Frequently Asked Questions

What is the difference between DPI and PPI?

PPI (pixels per inch) refers to the pixel density of a digital image or screen — it describes how many pixels exist in one inch of the image file. DPI (dots per inch) is a print term describing how many ink dots a printer places per inch. In practice, when preparing images for print, you set your image's PPI to match the printer's DPI requirement (typically 300 for quality prints).

How many megapixels do I need for a quality print?

For a standard 4×6 inch photo at 300 DPI, you need about 2.1 megapixels. A high-quality 8×10 print requires roughly 7.2 megapixels. Large format prints (16×20 inches at 300 DPI) need around 28.8 megapixels. Most modern smartphones and DSLRs produce more than enough resolution for common print sizes.

What resolution should I use for web vs. print?

For web and screen display, 72–96 PPI is standard — higher resolution wastes bandwidth without visible benefit on screen. For home or office printing, 150–200 DPI is acceptable. For professional photo prints, 300 DPI is the industry standard. Large format banners and posters viewed from a distance can often use 100–150 DPI.

How is megapixel count calculated?

Megapixels are calculated by multiplying the image width in pixels by the height in pixels, then dividing by one million. For example, a 4000×3000 pixel image is 4000 × 3000 = 12,000,000 pixels, or 12 megapixels.

How do I calculate the print size of my image?

Divide the pixel dimensions by the DPI to get the physical print size. For example, a 3000-pixel wide image at 300 DPI will print at 3000 ÷ 300 = 10 inches wide. Multiply by 2.54 to convert inches to centimetres (10 in × 2.54 = 25.4 cm).

What is a good aspect ratio for photos?

The most common aspect ratios are 3:2 (used by most DSLRs and matching standard 4×6 prints), 4:3 (compact cameras and many mobile devices), and 16:9 (widescreen, ideal for video and modern monitors). The best ratio depends on your intended output — print, social media, or video.

Why is the uncompressed TIF file so much larger than the JPG?

A TIF (TIFF) file stores every pixel's full color data without compression, making it lossless but very large. A JPG file uses lossy compression to discard some visual data, reducing file size by roughly 90% or more at 80% quality with minimal visible quality loss. For archiving and printing, TIF is preferred; for web sharing, JPG is more practical.

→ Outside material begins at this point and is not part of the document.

First-principles data

Q: What does HSE06 on r²SCAN geometries give for an O atom (bonded to 2 Ga and 1 Zn; 3.60 Å from the defect) at interstitial H (charge -1; as H on metal; nearest metals In at 1.7 Å, Ga at 2.7 Å, Zn at 3.0 Å, Zn at 3.3 Å and Ga at 3.5 Å) in reduced-density amorphous InGaZnO4 (ρ = 5.24 g cm⁻³) (remark: such values missed their lab check; a learned potential made the glass; usually not the lowest form at this charge)?
A: The ¹⁷O quadrupolar coupling constant C_Q is 6.79 MHz.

Can I increase DPI to improve print quality without a larger original file?

No — simply increasing the DPI setting in software without adding actual pixels is called upsampling or interpolation. It does not add real detail; the software guesses at new pixel values. True resolution improvement requires capturing or scanning the image at a higher pixel count. For best results, always start with the highest resolution original available.